The most effective way to identify top talent is to conduct a behavioral interview. When armed with complex situational questions, the interviewer expects to hear specific examples that validate the experiences outlined on the resume. However, when a candidate isn’t sure what the interviewer wants to hear, the default is usually a generic response or a long-winded story that goes nowhere.

There’s no way to anticipate every question that could possibly be asked in an interview. So, there’s no sense in trying to memorize answers to all 101 found on the internet lists. Besides, it’s so much easier to master one proven method that can be used to successfully respond to any situational question.

In the correct context, your responses will demonstrate the competence, skill, and experience you can deliver if offered the job. But generic and long-winded answers will get you eliminated.

These tips can help you ace any behavioral interview.

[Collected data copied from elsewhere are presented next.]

1. silicon(111) with a chromium monosilicide overlayer, with segregated Ti: r2SCAN with HSE06 band edges (remark: this method failed its lab check) ΦBn 0.37 eV, ΦBp 0.75 eV
2. β-Ga2O3(100) with a lanthanum disilicide overlayer: r2SCAN with HSE06 band edges (remark: this method failed its lab check) ΦBn 0.07 eV, ΦBp 4.11 eV
3. germanium(111) with a ZrNi3 overlayer: r2SCAN with HSE06 band edges (remark: this method failed its lab check) ΦBn 0.40 eV, ΦBp 0.26 eV
4. tungsten(110) deposited on lithium gallate (010): r2SCAN+rVV10 with HSE06 band edges (remark: the interface didn't stay intact) ΦBn 1.11 eV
Calculated properties

| formula | space group | theory | formation energy [eV per atom] |
|---|---|---|---|
| Ga3SbS4 | I4/mmm, No. 139 | DFT-PBE | -0.29 |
| formula | symmetry | system | theory | remark | isotropic hyperfine coupling constant a_iso for ¹¹⁵In [MHz] | axial hyperfine parameter b for indium-115 (with A∥ = a + 2b) [MHz] |
|---|---|---|---|---|---|---|
| InGaZnO4 | P2/m | Hf on In's site next to a vacancy of Zn, Ga and Zn ordered in rows, charge 0, spin 1/2, on the In site with 6 O at a mean 2.19 Å, about C1 symmetry, nucleus: In with 6 O at 2.11 to 2.24 Å, 4.75 Å from the atom with the most spin | HSE06 hybrid DFT | this charge is never the stable one; the isotropic part lacks core polarization | -8.58 | 0.46 |
| bixbyite diindium trioxide | - | Ru incorporated on the In sublattice (Ru_In), charge +2, spin 3/2, on the In site with 6 O at a mean 2.18 Å, about S6 symmetry, nucleus: In with 6 O at 2.10 to 2.33 Å, 3.36 Å from the atom with the most spin, mean of 6 alike | DD-PBE0 on HSE06 geometries | the isotropic part lacks core polarization | 28.9 | 2.65 |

## Li₂S (space group P4₂/mnm)
GW (G0W0@PBE) results
theoretical min. direct gap: 4.289 eV

## Al₃GaAs₃P (space group R3m)
GW (G0W0@PBEsol) results
theoretical min. direct gap: 2.272 eV

## rorisite (CaFCl) (space group P4/nmm)
AM05 results
theoretical min. direct gap: 5.770 eV

## SrSc2HfO6 (space group Imm2), +1.5% biaxial strain in the (001) plane
DFT-PBEsol results
theoretical min. direct gap: 3.862 eV

## TiCa₂SiO₆ (space group Fm3̄m)
DFT (LDA) results
theoretical min. direct gap: 2.430 eV

## ZrHfSr₂O₆ (space group Amm2)
DFT-HSE06 results
theoretical min. direct gap: 5.533 eV

## tetragonal perovskite TiBaO₃
GW (G0W0@PBE) results
theoretical min. direct gap: 3.520 eV
measured: smallest direct gap = 3.13 eV (tetragonal, single crystal, 298 K, from k^2 extrapolation, optical absorption edge)

## 4H diamond (C) (space group P6₃/mmc), +1.6% strain applied along the [0001] axis
SCC-DFTB (tight binding) results
theoretical min. direct gap: 6.436 eV
measured: unstrained C (diamond, Fd-3m): smallest direct gap = 7.3 eV (Γ25'v to Γ15c)

## AlB₇N₈ (space group Imm2)
PBE+D3(BJ) results
theoretical min. direct gap: 2.669 eV

## spinel Ge₃N₄
DFT-PBEsol results
theoretical min. direct gap: 1.850 eV

## SnGe₃O₈ (space group P2), -1% strain applied along the [001] axis
DFT-r2SCAN results
theoretical min. direct gap: 2.453 eV

## SnSi2O6 (space group C222), +1.6% biaxial strain in the (001) plane
GLLB-SC results
theoretical min. direct gap: 6.409 eV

Recognizing Behavioral Questions

Behavioral questions are those that prompt you to respond with a real-life example of how you handled a certain situation in the past. They often begin with:

  • Tell me about a time…?
  • Give me an example of…?
  • How did you go about…?
  • What did you do when…?
  • Describe a situation when…?


You may have heard of the S.T.A.R. system that is considered the gold standard for responding to interview questions. The acronym stands for Situation, Task, Action, and Results. To use this system effectively in an interview, respond to questions by answering with:

  • Situation: Provide a high-level overview of the scenario with just enough detail to provide context but don’t get carried away with too much detail.
  • Task: Describe the role (responsibility) you had in the situation
  • Action: How did you respond? What action or steps did you take?
  • Results: What was the outcome of that action? What was achieved? Include a measurement to elevate the impact of the overall example.

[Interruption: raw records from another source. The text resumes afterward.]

Simulation summary

LiFeF3 (No. 11) by r²SCAN+U => magnetic moment 0.00 μB per atom
BaAg2SbSe4 (No. 23) by r²SCAN+rVV10 => magnetic moment 0.00 μB per atom
FeCoIr2 (No. 119) by r2SCAN => magnetic moment 1.19 μB per atom
Co2Ni5Rh4 (No. 12) by r2SCAN => magnetic moment 1.06 μB per atom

Simulation summary

[PBEsol] Ni substituting for Al at the asymmetric 35.4° grain boundary (1 -4 1)/(-11 -4 5) (Σ27) in CsCl-type NiAl, lowest arrangement found, 1.92 antisite atoms per nm² (remark: not checked against measurements): segregation energy averaged over the antisite atoms (from a substitutional site in bulk NiAl, negative = favourable) = -0.71 eV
First-principles data

* Fe2SiV [#225]: r²SCAN total magnetic moment per atom 0.00 μB per atom
* IrB2 (iridium diboride) [#12]: r2SCAN+rVV10 total magnetic moment per atom 0.00 μB per atom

| Formula | Space group | System | Method | Remark | Result |
|---|---|---|---|---|---|
| α-BBO (BBO) | - | p-type conduction | r²SCAN with spin–orbit coupling | - | max. power factor/τ (T = 300 K) 12 ×10¹⁰ W/(m K² s); max. power factor/τ (T = 600 K) 12 ×10¹⁰ W/(m K² s); max. power factor/τ (T = 900 K) 11 ×10¹⁰ W/(m K² s) |
| lanthanum rhodium fluoride (LaRhF6) | Fm-3m | - | DFT-r2SCAN | has imaginary modes | optical permittivity ε_opt 2.37; lattice contribution to the static dielectric constant 2.80; refractive index n 1.54; birefringence Δn 0.000; R (below E_g) 0.045; clamped-ion polarisability 11.8 Å³ per formula unit |
| barium palladium oxide (Ba2PdO3) | Immm | CB electrons | HSE06 with spin–orbit coupling | - | thermopower at 300 K for a doping level of 1e+18 cm⁻³ -522 μV K⁻¹; thermopower at 300 K for a doping level of 1e+19 cm⁻³ -327 μV K⁻¹; thermopower at 300 K for a doping level of 1e+20 cm⁻³ -151 μV K⁻¹; thermopower at 300 K for a doping level of 1e+21 cm⁻³ -45 μV K⁻¹ |
| C6H4Cl2N2NiO | P2/c | - | r²SCAN+rVV10 | - | average phonon frequency of the Ni atoms 189 cm^-1; average phonon frequency of the C atoms 870 cm^-1; average phonon frequency of the O atoms 592 cm^-1; average phonon frequency of the N atoms 712 cm^-1; average phonon frequency of the H atoms 1657 cm^-1; average phonon frequency of the Cl atoms 183 cm^-1 |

By putting the STAR system to use, you’ll be capable of providing a comprehensive answer in a few sentences.

What’s Your Point?

Candidates have a tendency to fall short in answering behavioral questions because they address the Situation and the Task in too much detail. That leads to rambling as a result of the candidate getting lost in the weeds. They don’t remember the original question or they don’t know how to come to a conclusion with the story. That’s because they really don’t know what they are trying to point out.  Either way, a critical aspect of the story isn’t relayed because the most important part of the answer lies in the Action that was taken and the Results that were achieved.

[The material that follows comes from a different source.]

We ran PBE+SOC on white tin (elemental tin) (at 3 GPa) and found that its N(E) within ~0.2 eV of E$_{F}$ is 0.434 states/eV per atom and its mean Fermi speed is 13.12 10⁵ m/s.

Systematically answering every question by addressing each point of the STAR allows you to stay on track. That means you’ll be able to respond with a meaningful answer. And understanding exactly how to frame and end the answer will help you avoid talking in aimless circles. Now you have a defined ending so you’ll know when to stop talking.

It’s Complicated

Behavioral interview questions are designed to provide more context to the experiences highlighted on a resume. But it’s also an opportunity to explore the depth of expertise the candidate has in the most critical aspects of the role. The best answers will offer scope and complexity. It’s not just about how you handled the situation, it’s about:

(S): How challenging were the circumstances?

(T): What was the significance of your role?

(A): How complex was the action that was taken?

(R) What were the results and the measured impact of your efforts?

Remember, your goal is to articulate an accurate depiction of how you perform in specific situations and you can validate that performance by providing examples with substance. Stay on target with a proven method of answering behavioral questions and you’ll be the STAR.